### WHAT THE EXERCISE ASKS
Please retype all of the data below, word for word.
[[ PROVIDED DATA open ]]
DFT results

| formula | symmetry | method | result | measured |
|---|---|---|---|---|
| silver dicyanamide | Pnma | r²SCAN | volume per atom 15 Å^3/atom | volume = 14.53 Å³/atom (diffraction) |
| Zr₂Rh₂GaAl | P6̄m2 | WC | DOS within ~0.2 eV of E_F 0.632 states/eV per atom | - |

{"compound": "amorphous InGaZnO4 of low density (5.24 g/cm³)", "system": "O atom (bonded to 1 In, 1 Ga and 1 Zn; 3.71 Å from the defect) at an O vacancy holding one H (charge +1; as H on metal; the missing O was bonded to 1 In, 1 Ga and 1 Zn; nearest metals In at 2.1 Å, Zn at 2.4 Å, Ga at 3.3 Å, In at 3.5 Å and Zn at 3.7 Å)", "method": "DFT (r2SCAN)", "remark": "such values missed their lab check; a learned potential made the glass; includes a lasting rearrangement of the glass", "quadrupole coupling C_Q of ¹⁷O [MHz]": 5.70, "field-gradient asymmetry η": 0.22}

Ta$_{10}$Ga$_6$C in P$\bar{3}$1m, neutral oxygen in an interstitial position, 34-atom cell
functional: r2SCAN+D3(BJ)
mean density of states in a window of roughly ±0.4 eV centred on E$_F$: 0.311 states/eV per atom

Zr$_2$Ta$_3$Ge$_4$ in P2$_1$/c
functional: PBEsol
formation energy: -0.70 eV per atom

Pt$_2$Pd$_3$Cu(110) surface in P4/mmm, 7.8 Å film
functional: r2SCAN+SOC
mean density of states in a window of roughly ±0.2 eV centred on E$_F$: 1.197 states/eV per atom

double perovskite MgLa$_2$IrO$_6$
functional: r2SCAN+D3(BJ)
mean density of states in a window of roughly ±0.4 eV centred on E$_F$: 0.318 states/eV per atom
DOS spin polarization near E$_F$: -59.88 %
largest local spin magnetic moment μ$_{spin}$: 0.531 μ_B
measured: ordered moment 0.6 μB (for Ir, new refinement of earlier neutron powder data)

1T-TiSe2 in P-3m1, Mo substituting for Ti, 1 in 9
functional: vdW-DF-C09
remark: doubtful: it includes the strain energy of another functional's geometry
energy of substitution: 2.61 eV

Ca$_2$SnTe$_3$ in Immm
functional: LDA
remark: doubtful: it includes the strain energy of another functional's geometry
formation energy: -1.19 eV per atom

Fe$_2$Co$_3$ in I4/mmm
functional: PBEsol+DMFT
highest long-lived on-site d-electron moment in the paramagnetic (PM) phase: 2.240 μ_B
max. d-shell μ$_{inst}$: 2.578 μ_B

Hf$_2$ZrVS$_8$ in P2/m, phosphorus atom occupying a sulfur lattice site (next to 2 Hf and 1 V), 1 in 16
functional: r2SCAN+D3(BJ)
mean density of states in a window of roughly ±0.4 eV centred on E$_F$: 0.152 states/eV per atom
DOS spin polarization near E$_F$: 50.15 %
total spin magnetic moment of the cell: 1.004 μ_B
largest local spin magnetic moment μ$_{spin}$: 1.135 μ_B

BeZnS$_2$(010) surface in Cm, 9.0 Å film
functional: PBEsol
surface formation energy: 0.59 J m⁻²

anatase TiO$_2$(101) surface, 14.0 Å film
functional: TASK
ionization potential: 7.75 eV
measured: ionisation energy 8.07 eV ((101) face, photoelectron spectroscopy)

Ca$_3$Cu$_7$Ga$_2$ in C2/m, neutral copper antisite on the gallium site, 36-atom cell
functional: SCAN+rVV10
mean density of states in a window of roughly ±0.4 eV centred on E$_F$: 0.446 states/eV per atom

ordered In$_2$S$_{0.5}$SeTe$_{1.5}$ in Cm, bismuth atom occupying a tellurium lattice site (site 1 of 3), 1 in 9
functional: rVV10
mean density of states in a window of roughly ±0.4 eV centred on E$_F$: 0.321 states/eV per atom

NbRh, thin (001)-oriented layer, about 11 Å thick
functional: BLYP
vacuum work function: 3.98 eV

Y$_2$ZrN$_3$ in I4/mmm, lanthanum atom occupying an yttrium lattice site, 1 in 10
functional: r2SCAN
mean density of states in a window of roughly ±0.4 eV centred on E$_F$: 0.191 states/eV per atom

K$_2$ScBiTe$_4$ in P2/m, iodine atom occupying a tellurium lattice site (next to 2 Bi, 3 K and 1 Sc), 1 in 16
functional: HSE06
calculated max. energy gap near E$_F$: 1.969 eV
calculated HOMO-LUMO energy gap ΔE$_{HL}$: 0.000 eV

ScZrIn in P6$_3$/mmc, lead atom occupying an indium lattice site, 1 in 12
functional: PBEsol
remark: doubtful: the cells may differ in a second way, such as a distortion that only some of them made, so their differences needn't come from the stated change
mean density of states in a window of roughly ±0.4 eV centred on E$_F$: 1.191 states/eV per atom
[[ PROVIDED DATA closed ]]
### ANSWER
DFT results

| formula | symmetry | method | result | measured |
|---|---|---|---|---|
| silver dicyanamide | Pnma | r²SCAN | volume per atom 15 Å^3/atom | volume = 14.53 Å³/atom (diffraction) |
| Zr₂Rh₂GaAl | P6̄m2 | WC | DOS within ~0.2 eV of E_F 0.632 states/eV per atom | - |

{"compound": "amorphous InGaZnO4 of low density (5.24 g/cm³)", "system": "O atom (bonded to 1 In, 1 Ga and 1 Zn; 3.71 Å from the defect) at an O vacancy holding one H (charge +1; as H on metal; the missing O was bonded to 1 In, 1 Ga and 1 Zn; nearest metals In at 2.1 Å, Zn at 2.4 Å, Ga at 3.3 Å, In at 3.5 Å and Zn at 3.7 Å)", "method": "DFT (r2SCAN)", "remark": "such values missed their lab check; a learned potential made the glass; includes a lasting rearrangement of the glass", "quadrupole coupling C_Q of ¹⁷O [MHz]": 5.70, "field-gradient asymmetry η": 0.22}

Ta$_{10}$Ga$_6$C in P$\bar{3}$1m, neutral oxygen in an interstitial position, 34-atom cell
functional: r2SCAN+D3(BJ)
mean density of states in a window of roughly ±0.4 eV centred on E$_F$: 0.311 states/eV per atom

Zr$_2$Ta$_3$Ge$_4$ in P2$_1$/c
functional: PBEsol
formation energy: -0.70 eV per atom

Pt$_2$Pd$_3$Cu(110) surface in P4/mmm, 7.8 Å film
functional: r2SCAN+SOC
mean density of states in a window of roughly ±0.2 eV centred on E$_F$: 1.197 states/eV per atom

double perovskite MgLa$_2$IrO$_6$
functional: r2SCAN+D3(BJ)
mean density of states in a window of roughly ±0.4 eV centred on E$_F$: 0.318 states/eV per atom
DOS spin polarization near E$_F$: -59.88 %
largest local spin magnetic moment μ$_{spin}$: 0.531 μ_B
measured: ordered moment 0.6 μB (for Ir, new refinement of earlier neutron powder data)

1T-TiSe2 in P-3m1, Mo substituting for Ti, 1 in 9
functional: vdW-DF-C09
remark: doubtful: it includes the strain energy of another functional's geometry
energy of substitution: 2.61 eV

Ca$_2$SnTe$_3$ in Immm
functional: LDA
remark: doubtful: it includes the strain energy of another functional's geometry
formation energy: -1.19 eV per atom

Fe$_2$Co$_3$ in I4/mmm
functional: PBEsol+DMFT
highest long-lived on-site d-electron moment in the paramagnetic (PM) phase: 2.240 μ_B
max. d-shell μ$_{inst}$: 2.578 μ_B

Hf$_2$ZrVS$_8$ in P2/m, phosphorus atom occupying a sulfur lattice site (next to 2 Hf and 1 V), 1 in 16
functional: r2SCAN+D3(BJ)
mean density of states in a window of roughly ±0.4 eV centred on E$_F$: 0.152 states/eV per atom
DOS spin polarization near E$_F$: 50.15 %
total spin magnetic moment of the cell: 1.004 μ_B
largest local spin magnetic moment μ$_{spin}$: 1.135 μ_B

BeZnS$_2$(010) surface in Cm, 9.0 Å film
functional: PBEsol
surface formation energy: 0.59 J m⁻²

anatase TiO$_2$(101) surface, 14.0 Å film
functional: TASK
ionization potential: 7.75 eV
measured: ionisation energy 8.07 eV ((101) face, photoelectron spectroscopy)

Ca$_3$Cu$_7$Ga$_2$ in C2/m, neutral copper antisite on the gallium site, 36-atom cell
functional: SCAN+rVV10
mean density of states in a window of roughly ±0.4 eV centred on E$_F$: 0.446 states/eV per atom

ordered In$_2$S$_{0.5}$SeTe$_{1.5}$ in Cm, bismuth atom occupying a tellurium lattice site (site 1 of 3), 1 in 9
functional: rVV10
mean density of states in a window of roughly ±0.4 eV centred on E$_F$: 0.321 states/eV per atom

NbRh, thin (001)-oriented layer, about 11 Å thick
functional: BLYP
vacuum work function: 3.98 eV

Y$_2$ZrN$_3$ in I4/mmm, lanthanum atom occupying an yttrium lattice site, 1 in 10
functional: r2SCAN
mean density of states in a window of roughly ±0.4 eV centred on E$_F$: 0.191 states/eV per atom

K$_2$ScBiTe$_4$ in P2/m, iodine atom occupying a tellurium lattice site (next to 2 Bi, 3 K and 1 Sc), 1 in 16
functional: HSE06
calculated max. energy gap near E$_F$: 1.969 eV
calculated HOMO-LUMO energy gap ΔE$_{HL}$: 0.000 eV

ScZrIn in P6$_3$/mmc, lead atom occupying an indium lattice site, 1 in 12
functional: PBEsol
remark: doubtful: the cells may differ in a second way, such as a distortion that only some of them made, so their differences needn't come from the stated change
mean density of states in a window of roughly ±0.4 eV centred on E$_F$: 1.191 states/eV per atom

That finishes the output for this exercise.